Description of the task:
Retype, word for word, every line from the one holding "Density of states at E_F (states/eV per atom) | 1.51" through the one holding "This crystal was modelled from HgTcF6" in the entries below, both included, and only those lines.

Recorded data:
________________________
Crystal record: KAlF4 (I-4m2)

KAlF4 was derived from CsGaF4 (I-4m2; itself a randomly generated crystal) by replacing Cs by K, then replacing Ga by Al.

Method
We optimised the atoms and lattice with plane-wave PBE in our DFT code, keeping the symmetry. We then ran G0W0@PBE (VASP) and the hybrid HSE03 (VASP) on the result. For comparison we relaxed it with the machine-learned potential PET-MAD-S 1.6.

Computing times, on virtual CPUs of a shared Intel Xeon (Granite Rapids) server
Method | k-points | One run
PBE (our DFT code) | 7×7×7 | 21 s on 1 CPU
revTPSS (VASP) | 7×7×7 | not given
HSE03 (VASP) | 4×4×4 | not given
G0W0@PBE (VASP) | 3×3×3 | not given
PET-MAD-S 1.6 | n/a | under 1 s on 1 CPU
One run is the wall time to compute the 6-atom cell from scratch, at fixed geometry with those k-points, plus any analysis of its bands, orbitals and charges, which differs between methods.

The G0W0@PBE gap is rough, as its k-mesh is coarse.

Structure
The crystal is tetragonal (I-4m2). Its primitive cell in extended XYZ format, in Å:
6
Lattice="-3.6575 3.6575 1.8818 3.6575 -3.6575 1.8818 3.6575 3.6575 -1.8818" pbc="T T T"
F 0 1.472 1.023
F 3.657 2.185 -0.859
F 1.472 0 2.741
F 2.185 3.657 0.859
Al 0 0 1.882
K 3.657 0 0.941

K has 8 F at 2.83 to 2.94 Å; Al has 4 F at 1.70 Å.

Properties
Property | Method and value
Band gap (eV) | PBE gives 6.43, G0W0@PBE gives 10.73, HSE03 gives 8.31
Formation energy (eV/atom) | PBE gives −3.258, PET-MAD-S 1.6 gives −3.534
Volume per atom (Å³) | PBE gives 16.78, PET-MAD-S 1.6 gives 15.27
Mean static permittivity | PBE gives 6.4
Bulk modulus (GPa) | PBE gives 18, PET-MAD-S 1.6 gives 27
Harmonic-mean electron mass (m_e) | PBE gives 0.595
Harmonic-mean hole mass (m_e) | PBE gives 4.20

In PBE the gap is direct; the valence edge is mainly F p; the conduction edge is mainly K s.

Stability
At 0 K, PBE finds a vibration that is very soft or unstable, though PBE in the program Quantum ESPRESSO finds no imaginary vibration at the zone centre.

Crystal record: BaCaMnZn2As2O2 (I4mm)

BaCaMnZn2As2O2 was modelled from BaSrMnZn2As2O2 (I4mm) by replacing Sr by Ca.

Method
We optimised the atoms and lattice with plane-wave r2SCAN in VASP, keeping the symmetry. For comparison we relaxed it with PBEsol (VASP) and the machine-learned potential SevenNet-0.

Computing times, on virtual CPUs of a shared Intel Xeon server
Method | k-points | One run
r2SCAN (VASP) | 8×8×8 | not given
PBEsol (VASP) | 8×8×8 | not given
HSE06 (VASP) | 5×5×5 | not given
SevenNet-0 | n/a | under 1 s on 1 CPU
PBEsol+DMFT (w2dynamics) | 8×8×8 | 10 min on 8 CPUs
One run is the wall time to compute the 9-atom cell from scratch, at fixed geometry with those k-points, plus any analysis of its bands, orbitals and charges, which differs between methods. DMFT's k-points and times are for primitive cells, which can have fewer atoms, and one run covers its bands and all the iterations of its loop.

r2SCAN tends to overstate a metal's moments. The formation energy's elemental references include antiferromagnetic fcc Mn. The density of states is a broadened average over interpolated bands, and can be 20% or more from the value at the Fermi level itself. The spins were started parallel, and another order may lie lower. A review of the runs doubts the spin moment per atom from HSE06 (VASP), as the k-mesh, or the interpolation on it, may be too coarse.

Structure
The crystal is tetragonal (I4mm). Its primitive cell in extended XYZ format, in Å:
9
Lattice="-4.1349 0 0 0 -4.1349 0 -2.0675 2.0675 9.4918" pbc="T T T"
O -4.135 -2.067 7.569
O -2.067 0 7.569
Mn -4.135 0 7.439
Zn -4.135 -2.067 3.16
Zn -2.067 0 3.16
As -2.067 -2.067 1.67
As -4.135 0 4.662
Ca -2.067 -2.067 6.19
Ba -2.067 -2.067 9.478

Properties
Property | Method and value
Formation energy (eV/atom) | r2SCAN gives −1.573, PBEsol gives −1.334
Spin moment per atom (μB) | r2SCAN gives 0.54, PBEsol gives 0.48
Volume per atom (Å³) | r2SCAN gives 18.03, PBEsol gives 17.29, SevenNet-0 gives 18.89
Bulk modulus (GPa) | SevenNet-0 gives 58
Density of states at E_F (states/eV per atom) | r2SCAN gives 0.08, PBEsol gives 0.31

It has no band gap in r2SCAN. Dynamical mean-field theory (PBEsol+DMFT in w2dynamics; U = 6.8 eV and J = 0.76 eV on Mn d; a static U of 2 eV on As p and 8 eV on O p) describes the paramagnet at 600 K. Such results depend on U and J, and a gap is typically 0.6 eV off. The paramagnet is an insulator, whose gap is set by a wide band with few states. It has a gap of about 0.7 eV and unscreened d moments of up to 4.6 μB.

Stability
At 0 K, SevenNet-0 finds no imaginary vibration in a supercell of 36 atoms.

CaLa2Ti (P-3m1)

CaLa2Ti was built from CaLa2Zr (P-3m1; itself made from LaY by substitution) by replacing Zr by Ti.

How was it computed?
Structure relaxed by PBE in the program VASP. Relaxed separately: the machine-learned potential PET-OMAD-S.

Computing times, on virtual CPUs of a shared server
Method | k-points | One run
PBE (VASP) | 12×12×3 | 2.3 min on 1 CPU
PET-OMAD-S | n/a | under 1 s on 1 CPU
One run is the wall time to compute the 4-atom cell from scratch, at fixed geometry with those k-points, plus any analysis of its bands, orbitals and charges, which differs between methods.

A machine-learned potential finds that this structure, once disturbed, distorts and gains at least 127 meV per atom. The density of states is a broadened average over interpolated bands, and can be 20% or more from the value at the Fermi level itself. The Fermi velocity is from interpolated bands, which at times puts it 10 to 20% too low.

Where are the atoms?
{"space_group": "P-3m1 (No. 164)", "abc_angstrom": [3.559, 3.559, 11.856], "angles": [90, 90, 120], "sites": [["Ca", "1b", 0, 0, 0.5], ["Ti", "1a", 0, 0, 0], ["La", "2d", 0.6667, 0.3333, 0.2114]]}

What does the calculation predict?
Property | PBE | PET-OMAD-S
Formation energy (eV/atom) | 0.290 | 0.239
Volume per atom (Å³) | 32.51 | 30.52
Density of states at E_F (states/eV per atom) | 1.51 | n/a
Highest phonon at Γ (cm⁻¹) | n/a | 183
Mean Fermi velocity (10⁵ m/s) | 2.3 | n/a

It has no band gap in PBE, and the states at the Fermi level are mainly Ti d and La d.

What is known of its stability?
At 0 K, local-orbital optB88-vdW in the program CP2K finds it unstable, with imaginary vibration at the zone centre (down to 30i cm⁻¹). In PBE it is unstable against its elements.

Computed properties of HgMnF6 (C2/m)

This crystal was modelled from HgTcF6 (C2/m) by replacing Tc by Mn.

VASP relaxed the cell in r2SCAN+rVV10, with PBE PAW potentials (F, Mn_pv, Hg), a 520 eV cutoff, Gaussian smearing of 0.1 eV. That geometry also served for the hybrid HSE06 (VASP) and vdW-DF-cx+SOC (VASP). A copy was also relaxed with rev-vdW-DF2 (VASP).

Computing times, on virtual CPUs of a shared Intel Xeon server
Method | k-points | One run
r2SCAN+rVV10 (VASP) | 6×6×5 | not given
rev-vdW-DF2 (VASP) | 6×6×5 | not given
vdW-DF-cx+SOC (VASP) | 6×6×5 | not given
LAK (VASP) | 6×6×5 | not given
SCAN+rVV10 (VASP) | 6×6×5 | not given
B3PW91 (VASP) | 3×3×3 | not given
HSE06 (VASP) | 3×3×3 | not given
PBEsol+DMFT (w2dynamics) | 8×8×8 | 11 min on 8 CPUs
One run is the wall time to compute the 8-atom cell from scratch, at fixed geometry with those k-points, plus any analysis of its bands, orbitals and charges, which differs between methods. DMFT's k-points and times are for primitive cells, which can have fewer atoms, and one run covers its bands and all the iterations of its loop.

The formation energy's elemental references include antiferromagnetic fcc Mn. The spins were started parallel, and another order may lie lower.

The crystal is monoclinic (C2/m). Its primitive cell in fractional coordinates:
a, b, c = 4.674, 4.674, 4.706 Å; α, β, γ = 96.41°, 96.41°, 107.35°
F 0.7786 0.7786 0.3534
F 0.2214 0.2214 0.6466
F 0.5232 0.1946 0.2389
F 0.4768 0.8054 0.7611
F 0.8054 0.4768 0.7611
F 0.1946 0.5232 0.2389
Mn 0.5 0.5 0.5
Hg 0 0 0

Mn has 6 F at 1.81 Å; Hg has 6 F at 2.24 to 2.43 Å.

Property | r2SCAN+rVV10 | HSE06 | rev-vdW-DF2 | vdW-DF-cx+SOC
Band gap (eV) | 2.72 | 4.46 | 1.62 | 1.58
Formation energy (eV/atom) | −2.280 | n/a | −2.033 | n/a
Spin moment per atom (μB) | 0.37 | 0.38 | 0.37 | 0.37
Volume per atom (Å³) | 12.05 | n/a | 12.93 | n/a

In r2SCAN+rVV10 the valence edge is mainly F p and Mn d; the conduction edge is mainly Mn d and F p. Dynamical mean-field theory (PBEsol+DMFT in w2dynamics; U = 6.8 eV and J = 0.76 eV on Mn d; a static U of 12 eV on F p) describes the paramagnet at 600 K. Such results depend on U and J, and a gap is typically 0.6 eV off. The paramagnet is an insulator, whose states are 18% Mn d just below the gap and 79% just above. It has a gap of about 2.8 eV and unscreened d moments of up to 3.0 μB.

BaLaCu2Ge2 (P4mm)

BaLaCu2Ge2 was derived from BaLaRu2Ge2 (P4mm) by replacing Ru by Cu.

The DFT code relaxed the cell in r2SCAN, with the DFT code's soft PAW datasets, plane waves to 500 eV, Gaussian smearing of 0.1 eV. A copy was also relaxed with the hybrid HSE06.

Computing times, on virtual CPUs of a shared AMD EPYC server
Method | k-points | One run
r2SCAN | 9×9×5 | 67 s on 1 CPU
r2SCAN+SOC | 9×9×5 | 1.7 min on 8 CPUs
HSE12s | 7×7×4 | 66 s on 4 CPUs
HSE06 | 7×7×4 | 64 s on 4 CPUs
One run is the wall time to compute the 6-atom cell from scratch, at fixed geometry with those k-points, plus any analysis of its bands, orbitals and charges, which differs between methods.

The plasma energy is the unscreened one, from the bands' slopes on the Fermi surface, which was sampled on a fine grid of its own, and not on the k-mesh. It is not the plasmon's energy, which is shifted by transitions between bands. Among metals that have been measured, Drude fits to optical data mostly come within 10% of such values for simple and noble metals. They are up to about 40% lower for transition metals and their compounds, and lower still for strongly correlated ones. The mean over directions is a root mean square, and can be far from the value in any one direction: here the values in the basal plane and along c differ by a factor of up to 4.2. The resistivity is only the part that phonons cause in a perfect, ordered crystal, by the Boltzmann equation with harmonic phonons and no thermal expansion. In tests, half of 74 compounds measured 1.1 to 2 times r2SCAN's value, or 1.2 to 2.1 times PBEsol's, in part from their defects. A quarter measured more, carbides often several times as much, and a few about a third less than was computed. The mean over directions is the inverse of the mean conductivity, and is near a polycrystal's value. HSE06 tends to make a metal's bands too wide and its moments too large, so a GGA is often nearer to measurement.

Property | Method and value
Formation energy (eV/atom) | r2SCAN gives −0.505, HSE06 gives −0.513
Volume per atom (Å³) | r2SCAN gives 23.66, HSE06 gives 23.88
Resistivity from phonons at 300 K (mean over directions), in μΩ cm | r2SCAN gives 54.6
Drude plasma energy (mean over directions), in eV | r2SCAN gives 2.74

It has no band gap in r2SCAN. It has none in HSE12s or HSE06 either.

At 0 K, r2SCAN finds no imaginary vibration in a supercell of 108 atoms.

The crystal is tetragonal (P4mm). Its primitive cell in JSON:
{"lattice_angstrom": [[4.3977, 0.0, 0.0], [0.0, 4.3977, 0.0], [0.0, 0.0, 7.341]], "species": ["Ge", "Ge", "Cu", "Cu", "Ba", "La"], "fractional": [[0.0, 0.0, 0.4764], [0.5, 0.5, 0.8341], [0.5, 0.0, 0.6615], [0.0, 0.5, 0.6615], [0.0, 0.0, 0.9916], [0.5, 0.5, 0.3835]]}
Trigonal In3GaH12 from first principles

This crystal was modelled from AlH3 (Fd-3m) by replacing 25% of the Al by Ga in an ordered pattern, then replacing Al by In.

Method
The geometry is from r2SCAN (VASP, 520 eV cutoff) under symmetry constraints. Single-point runs followed with the hybrid HSE06@PBE (GPAW). Values from PBEsol (VASP) and the machine-learned potential SevenNet-0 follow a separate relaxation.

Computing times, on virtual CPUs of a shared Intel Xeon server
Method | k-points | One run
r2SCAN (VASP) | 5×5×5 | not given
r2SCAN (GPAW) | 5×5×5 | 5.3 min on 8 CPUs
PBEsol (VASP) | 5×5×5 | not given
SCAN (GPAW) | 5×5×5 | 9 min on 6 CPUs
HSE06@PBE (GPAW) | 3×3×3 | 2 min on 2 CPUs
SevenNet-0 | n/a | under 1 s on 1 CPU
One run is the wall time to compute the 16-atom cell from scratch, at fixed geometry with those k-points, plus any analysis of its bands, orbitals and charges, which differs between methods.

Structure
Trigonal, R-3m (No. 166, hexagonal axes), with a = 7.191 Å, c = 16.699 Å
H 18h (0.2300, 0.1150, 0.0584), 18h (0.1253, 0.2507, 0.1925)
Ga 3a (0, 0, 0)
In 9d (0, 1/2, 1/2)

In has 6 H at 1.92 Å; Ga has 6 H at 1.73 Å.

Stability
At 0 K, PBEsol finds no imaginary vibration at the zone centre. In r2SCAN it is unstable against its elements.

Properties
Band gap (eV): r2SCAN gives 0.87, HSE06@PBE gives 1.21, PBEsol gives 0.28
Formation energy (eV/atom): r2SCAN gives 0.258, PBEsol gives 0.268, SevenNet-0 gives 0.223
Volume per atom (Å³): r2SCAN gives 15.58, PBEsol gives 15.55, SevenNet-0 gives 15.23
Bulk modulus (GPa): r2SCAN gives 30, PBEsol gives 27, SevenNet-0 gives 21
Harmonic-mean electron mass (m_e): r2SCAN gives 0.276
Harmonic-mean hole mass (m_e): r2SCAN gives 0.39
Shear modulus (GPa): r2SCAN gives 24, PBEsol gives 22, SevenNet-0 gives 15
Debye temperature from elasticity (K): r2SCAN gives 383, PBEsol gives 367, SevenNet-0 gives 301
Highest TO phonon at Γ (cm⁻¹): PBEsol gives 1633, SevenNet-0 gives 1369

In r2SCAN the gap is indirect; the valence edge is mainly H s and In d.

Hf4ZrCN4 (R3m)

The starting structure is that of HfN (Fm-3m), with 1/5 of the N replaced by C and 1/5 of the Hf replaced by Zr in one ordered arrangement.

The geometry is from PBE (VASP, 520 eV cutoff) under symmetry constraints. Values from the machine-learned potential PET-OMat-S follow a separate relaxation.

Computing times, on virtual CPUs of a shared server
Method | k-points | One run
PBE (VASP) | 11×11×11 | 3.4 min on 4 CPUs
LAK (VASP) | 11×11×11 | 3.5 min on 12 CPUs
PET-OMat-S | n/a | under 1 s on 1 CPU
One run is the wall time to compute the 10-atom cell from scratch, at fixed geometry with those k-points, plus any analysis of its bands, orbitals and charges, which differs between methods.

The formation energy's elemental references include diamond-cubic C. The density of states is a broadened average over interpolated bands, and can be 20% or more from the value at the Fermi level itself. The k-mesh alone can make changes of about 3% in the density of states, so its trend here is hardly resolved.

The crystal is trigonal (R3m). Its primitive cell in extended XYZ format, in Å:
10
Lattice="2.8025 -1.618 0 0 -3.2361 0 -0.9342 1.618 -13.1806" pbc="T T T"
C 0 0 -11.821
N 1.868 -3.236 -9.153
N 0.934 -1.618 -6.588
N 0 0 -3.967
N 1.868 -3.236 -1.427
Zr 1.868 -3.236 -13.17
Hf 0.934 -1.618 -10.548
Hf 0 0 -7.871
Hf 1.868 -3.236 -5.283
Hf 0.934 -1.618 -2.667

Formation energy (eV/atom): PBE gives −1.620, PET-OMat-S gives −1.665
Volume per atom (Å³): PBE gives 11.95, PET-OMat-S gives 11.95
Bulk modulus (GPa): PET-OMat-S gives 240
Density of states at E_F (states/eV per atom): PBE gives 0.31

It has no band gap in PBE, and the states at the Fermi level are mainly Hf d.

At 0 K, PET-OMat-S finds no imaginary vibration in a supercell of 40 atoms.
________________________
Exercise output:
Density of states at E_F (states/eV per atom) | 1.51 | n/a
Highest phonon at Γ (cm⁻¹) | n/a | 183
Mean Fermi velocity (10⁵ m/s) | 2.3 | n/a

It has no band gap in PBE, and the states at the Fermi level are mainly Ti d and La d.

What is known of its stability?
At 0 K, local-orbital optB88-vdW in the program CP2K finds it unstable, with imaginary vibration at the zone centre (down to 30i cm⁻¹). In PBE it is unstable against its elements.

Computed properties of HgMnF6 (C2/m)

This crystal was modelled from HgTcF6 (C2/m) by replacing Tc by Mn.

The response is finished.